Where in any suit it is proved by affidavit or otherwise−
(a) that any property in dispute in a suit is in danger of being wasted, damaged or alienated by any party to the suit, or wrongfully sold in execution of a decree, or
(b) that the defendant threatens, or intends, to remove or dispose of his property with a view to defraud his creditors,

The Court may by order grant a temporary injunction to restrain such act, or make such other order for the purpose of staying and preventing the wasting, damaging, alienation, sale, removal or disposition of the property as the Court thinks fit, until the disposal of the suit or until further orders.

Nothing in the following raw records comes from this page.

Calculated properties

Experimentally, the (110) surface of GaP (F-43m) has a surface energy of 1.5 J/m² (single crystal, (110) face, indentation bend fracture). When zinc-blende gallium phosphide(110) surface (F-43m, No. 216) (11.7 Å slab) is calculated with PET-OMat-S+D3(BJ) (machine-learned potential), the E_surf is 1.03 J/m^2.
When PdSeTe(010) surface (C2/m, No. 12) (7.9 Å slab) is calculated with RPBE (remark: doubtful: it includes the strain energy of another functional's geometry), the E_surf is 0.47 J/m^2.
When ordered CuIn0.5Al0.5O2(10-10) surface (P-3m1, No. 164) (10.8 Å slab) is calculated with r²SCAN+rVV10, the E_surf is 0.79 J/m^2.
We ran DFT (PBEsol) on Hf2Pd(100) surface (I4/mmm, No. 139) (6.5 Å slab) and found that its E_surf is 2.21 J/m^2.
When the (110) surface of NbP (I41md) (4.7 Å film) is calculated with PET-OMat-S (machine-learned potential), the E_surf is 1.95 J/m^2.
When dicesium trisulfide(100) surface (Cmc21, No. 36) (15.1 Å slab) is calculated with PET-MAD-S 1.6 (machine-learned potential), the E_surf is 0.20 J/m^2.
We ran DFT (PBE) on AuCu I(110) surface (10.3 Å slab) and found that its E_surf is 1.14 J/m^2.
We ran r2SCAN meta-GGA on α-tin monosulfide(010) surface (8.1 Å slab) (remark: doubtful: it includes the strain energy of another functional's geometry) and found that its E_surf is 0.39 J/m^2.
We ran MACE-MPA-0 (machine-learned potential) on C2SiTi(10-10) surface (P63mc, No. 186) (8.4 Å slab) and found that its E_surf is 1.91 J/m^2.
When AsClMg2(11-20) surface (R3m, No. 160) (6.5 Å slab) is calculated with RPBE (remark: doubtful: it includes the strain energy of another functional's geometry), the E_surf is 0.18 J/m^2.
We ran DFT (PBEsol) on ordered Cd0.5Hg0.5S(100) surface (Pca21, No. 29) (10.8 Å slab) and found that its E_surf is 0.28 J/m^2.
When ordered HgS0.5Te0.5(11-20) surface (R3m, No. 160) (4.4 Å slab) is calculated with DFT (PBE) (remark: doubtful: it includes the strain energy of another functional's geometry), the E_surf is 0.03 J/m^2.
We ran DFT (PBEsol) on the (110) surface of GaNbO4 (C2/m) (3.6 Å film) and found that its E_surf is 0.71 J/m^2.
We ran SevenNet-0 (machine-learned potential) on cubic cobalt monogermanide(001) surface (6.9 Å slab) and found that its E_surf is 0.97 J/m^2.
We ran DFT-LDA on ordered Hf0.5Zr0.5In(010) surface (P21/m, No. 11) (4.1 Å slab) (remark: doubtful: it includes the strain energy of another functional's geometry) and found that its E_surf is 1.55 J/m^2.
We ran DFT (PBEsol) on AlHf3N(110) surface (Cmcm, No. 63) (6.3 Å slab) and found that its E_surf is 2.42 J/m^2.
We ran DFT (PBEsol) on platinum dibismuthide(100) surface (I4/mmm, No. 139) (5.1 Å slab) and found that its E_surf is 0.80 J/m^2.
When the (11-20) surface of CoTe (P63/mmc) (5.9 Å film) is calculated with DFT (PBE), the E_surf is 0.60 J/m^2.
When the (100) surface of Li2Sn5 (P4/mbm) (10.2 Å film) is calculated with PBE+D3(BJ), the E_surf is 0.74 J/m^2.
When the (11-20) surface of In4GaAs5 (R3m) (4.2 Å film) is calculated with r2SCAN meta-GGA (remark: doubtful: it includes the strain energy of another functional's geometry), the E_surf is 0.46 J/m^2.
When the (001) surface of gamma-SnF2 (P41212) (10.2 Å film) is calculated with DFT-LDA (remark: doubtful: it includes the strain energy of another functional's geometry), the E_surf is 0.26 J/m^2.
We ran r2SCAN meta-GGA on MoN2V(10-10) surface (P63/mmc, No. 194) (4.8 Å slab) (remark: doubtful: it includes the strain energy of another functional's geometry) and found that its E_surf is 2.60 J/m^2.
When corundum-type titanium(III) oxide(0001) surface (R-3c, No. 167) (4.7 Å slab) is calculated with PET-OMat-S (machine-learned potential), the E_surf is 1.09 J/m^2.
When CoRuSi2(110) surface (P4/mmm, No. 123) (4.1 Å slab) is calculated with SevenNet-0 (machine-learned potential), the E_surf is 1.01 J/m^2.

  • Who Can Apply for Temporary Injunctions: Generally Plaintiff prayed for Temporary Injunctions. But in an appropriate situation the Defendant may also pray for and obtain an order of Temporary Injunction against the Plaintiff. 
  • Nature of the Relief: The relief of Temporary Injunction is an equitable nature and it is not granted where the party applying for temporary injunction does not come with clean hands. 
  • Against whom Injunction can be granted: An injunction can be issued only against party to the suit. In a proper case an injunction may be issued even against a person outside the jurisdiction of the Court. 
  • Against whom Injunction can not be granted: An Injunction can not be issued against a stranger who is not a party to the suit or against a Court. No injunction will ordinarily be issued against Government Officers bona fide exercising rights or alleged rights in the course of their duty. 
  • Against whom an order of injunction is binding: Generally an order of injunction binds the parties to the suit. It is also binding on the agent or servant of the parties. 
  • Against whom an order of injunction is not binding: Persons who were not party to the suit nor named in the injunction order cannot be proceeded against for violation of the order of injunction. But a person who is aware of an order of injunction is bound to obey even he was not party o the suit when it affects the result of the earlier order. 
  • Operation of the Order of Temporary Injunction: An Temporary injunction order operates from the date of the order being made and a party who has notice or otherwise knowledge of the order is bound by it form the time it is made. Temporary Injunction may be granted either until the disposal of the suit or until further order of the court and the injunction will be dissolved when further order is made or when the suit comes to an end. 
  • Duration of Temporary Injunction: An order of temporary injunction takes effect only from the time when it is communicated to the party injuncted and unless its duration is specified or vacated earlier, it terminates as soon as the suit comes to an end. 
  • Effect of Temporary Injunction: In granting Temporary Injunction the court takes the decision on a tentative view. The view so expressed tentatively does not influence the final decision in the suit and does not prejudice to the concerned party. 
  • Principles Governing Grant of Injunction: Temporary Injunction cannot be granted just for the mere asking of it without adverting to the principles governing the grant of temporary injunction. The Court must be satisfied that the applicant has a prima facie and arguable case to go into trail, that the applicant shall suffer irreparable injury or loss unless the injunction is granted and the balance of inconvenience is in favour of the applicant. The Court shall take into consideration the following issues while granting an injunction: 
  1. Prima facie case
  2. Decision on affidavit or otherwise
  3. Injunction in suit barred by res judicata
  4. Question of maintainability of suit in an application for temporary injunction 
  5. Effect of Admission 
  6. Irreparable Injury or loss
  7. Balance of Inconvenience 

 

  • Situations in which temporary injunction can be granted: Temporary Injunction can be granted where- 
  1. The property in dispute is in danger of being wasted, damaged, alienated or wrongfully sold in execution of a decree;
  2. The defendant threatens or intends to remove the property to defraud his creditors 
  3. The defendant is about to commit a breach of contract or other injury of any kind or 
  4. Where the Court is of the opinion that the interest of justice so requires. 
  • When Injunction can not be Granted: When the allegations made in the application are vague or indefinite, no injunction can issue. No injunction should issued in respect of a property description of which is vague and not specific. No injunction can be granted in matters covered by a provision made in a special enactment. Injunctions cannot be granted when it interferes with performance of public duties. Temporary Injunction is not be granted when the order would be infructuous as the act sought to be restrained has already been done.